San Francisco's budget is a $14-billion-plus behemoth. The city spends staggering sums on homelessness programs with questionable metrics, on bureaucratic layers that would make the Pentagon blush, and on infrastructure projects that routinely blow past their budgets. But when it comes time to trim, we're apparently going after a program that serves people who volunteered to put their lives on the line for the country.

This is the fundamental problem with how San Francisco governs: there's never a shortage of money for new initiatives, pilot programs, and consultants, but existing programs that quietly deliver results are perpetually one budget cycle away from extinction. Nobody holds a rally for veterans court. There's no nonprofit gala. It just works — and that, ironically, makes it vulnerable.

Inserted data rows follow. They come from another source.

Relaxed structures: Zn0.4375Cd0.5625Se/Cd0.6875Mg0.3125S0.875Se0.125 on InP(001)

Each layer is strained to the substrate's lattice, and an alloy is one quasirandom cell.

A superlattice of the two layers (Cd32Mg6S21Se27Zn10), relaxed in r2SCAN:
96
Lattice="8.3226 0 0 0 8.3226 0 0 0 35.0259" pbc="T T T"
Zn 0.035 0.024 0.677
Cd 4.119 0.024 0.717
Zn 0.026 4.137 0.682
Cd 4.129 4.132 0.762
Se 6.361 0.002 2.074
Se 6.375 4.163 2.128
Se 1.954 0.096 2.194
Se 1.938 4.052 2.232
Zn 2.001 2.054 3.664
Cd 6.299 2.061 3.701
Cd 2.019 6.25 3.689
Cd 6.316 6.266 3.696
Se 4.027 2.075 5.051
Se 0.121 1.958 5.232
Se 4.165 6.239 5.204
Se 0.006 6.36 5.376
Cd 4.108 0.047 6.746
Cd 0.036 4.115 6.726
Cd 4.098 4.105 6.738
Zn 0.036 0.042 6.768
Se 6.35 0.124 8.159
Se 1.956 0.002 8.293
Se 6.243 4.046 8.262
Se 2.052 4.162 8.397
Zn 2.017 2.055 9.671
Zn 6.319 2.057 9.661
Zn 2.007 6.27 9.678
Cd 6.317 6.274 9.664
Se 4.168 2.044 10.865
Se 4.047 6.26 10.999
Se 0.005 2.072 11.116
Se 0.119 6.249 11.244
Zn 0.033 0.04 12.542
Cd 4.121 0.042 12.544
Zn 0.036 4.121 12.524
Cd 4.106 4.103 12.486
Se 6.345 0.01 13.932
Se 6.332 4.153 13.892
Se 1.972 0.123 14.049
Se 1.974 4.026 14.036
Zn 2.049 2.07 15.525
Cd 6.262 2.096 15.532
Cd 2.065 6.238 15.476
Cd 6.265 6.23 15.498
Se 0.111 2.068 17.01
Se 4.041 2.121 16.974
Se 4.157 6.205 17.073
Se 0.009 6.264 17.099
Cd 4.145 0.031 18.603
Cd 0.074 4.142 18.616
Mg 4.068 4.139 18.554
Cd 0.012 0.032 18.678
Se 6.17 4.139 20.007
S 2.093 0.006 20.119
S 6.229 0.021 20.088
S 2.154 4.161 20.058
Cd 2.077 2.102 21.545
Cd 2.072 6.227 21.542
Cd 6.256 2.054 21.605
Cd 6.263 6.269 21.556
S 0.024 2.143 23.044
S 4.146 2.08 23.004
S 0.009 6.189 23.04
S 4.162 6.244 22.979
Cd 0.02 0.007 24.439
Mg 0.014 4.164 24.431
Cd 4.15 4.174 24.433
Cd 4.149 8.312 24.423
S 6.296 4.11 25.79
S 2.03 4.177 25.843
S 6.231 0.045 25.861
S 2.1 8.314 25.907
Mg 2.158 2.097 27.147
Mg 6.165 2.1 27.174
Mg 2.099 6.233 27.192
Cd 6.23 6.216 27.225
Se 0.008 2.067 28.501
S 0.075 6.257 28.542
S 4.152 2.142 28.572
S 4.092 6.19 28.613
Cd 4.159 0.012 30.016
Cd 0.066 4.204 30.012
Mg 4.096 4.159 29.98
Cd 0.004 8.28 30.057
S 2.145 4.171 31.447
Se 6.195 4.189 31.443
S 2.084 8.315 31.496
S 6.243 8.299 31.496
Cd 2.04 2.097 32.907
Cd 2.054 6.227 32.939
Cd 6.3 2.047 32.959
Cd 6.293 6.278 33.04
S 4.153 2.088 34.299
S 4.138 6.231 34.37
S 0.026 2.085 34.474
S 0.051 6.238 34.524
Relaxed crystal structures

CaV2O(PO4)2 (Pnma), relaxed in r2SCAN+U:
{"group": "Pnma", "cell": {"a": 14.141, "b": 6.485, "c": 7.335}, "sites": [["Ca", "4c", 0.2192, 0.25, 0.1137], ["V", "4a", 0, 0, 0], ["V", "4c", 0.1189, 0.25, 0.6494], ["P", "4c", 0.3095, 0.25, 0.6143], ["P", "4c", 0.4314, 0.25, 0.1391], ["O", "4c", 0.0074, 0.25, 0.505], ["O", "4c", 0.0567, 0.25, 0.8775], ["O", "4c", 0.2357, 0.25, 0.4596], ["O", "4c", 0.2486, 0.25, 0.7883], ["O", "4c", 0.4816, 0.25, 0.3271], ["O", "8d", 0.1281, 0.5549, 0.1092], ["O", "8d", 0.1347, 0.5636, 0.6294]]}

PdZrF6 (R-3), relaxed in r2SCANh:
{"group": "R-3", "cell": {"a": 5.465, "c": 14.658}, "sites": [["Pd", "3a", 0, 0, 0], ["Zr", "3b", 0, 0, 0.5], ["F", "18f", 0.0122, 0.3945, 0.2463]]}

BaTi(PO4)2 (C2/m), relaxed in r2SCAN+U:
{"group": "C2/m", "cell": {"a": 8.283, "b": 5.206, "c": 7.749, "beta": 94.36}, "sites": [["Ba", "2a", 0, 0, 0], ["Ti", "2c", 0, 0, 0.5], ["P", "4i", 0.3659, 0, 0.7078], ["O", "4i", 0.2244, 0, 0.5686], ["O", "4i", 0.3157, 0, 0.8915], ["O", "8j", 0.0293, 0.259, 0.3199]]}

BaGe(PO4)2 (C2/m), relaxed in r2SCAN+U:
{"group": "C2/m", "cell": {"a": 7.978, "b": 5.091, "c": 7.736, "beta": 95.06}, "sites": [["Ba", "2a", 0, 0, 0], ["Ge", "2c", 0, 0, 0.5], ["P", "4i", 0.3694, 0, 0.696], ["O", "4i", 0.2292, 0, 0.5493], ["O", "4i", 0.3174, 0, 0.8794], ["O", "8j", 0.0188, 0.253, 0.3244]]}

If the city can't find room in its gargantuan budget to keep veterans court running, it tells you everything you need to know about priorities at City Hall. We're not talking about tens of millions here. We're talking about a rounding error in a budget that loses more money to inefficiency before lunch than veterans court spends in a year.

The men and women who served deserve better than being treated as a line item that's easy to erase. San Francisco should be embarrassed.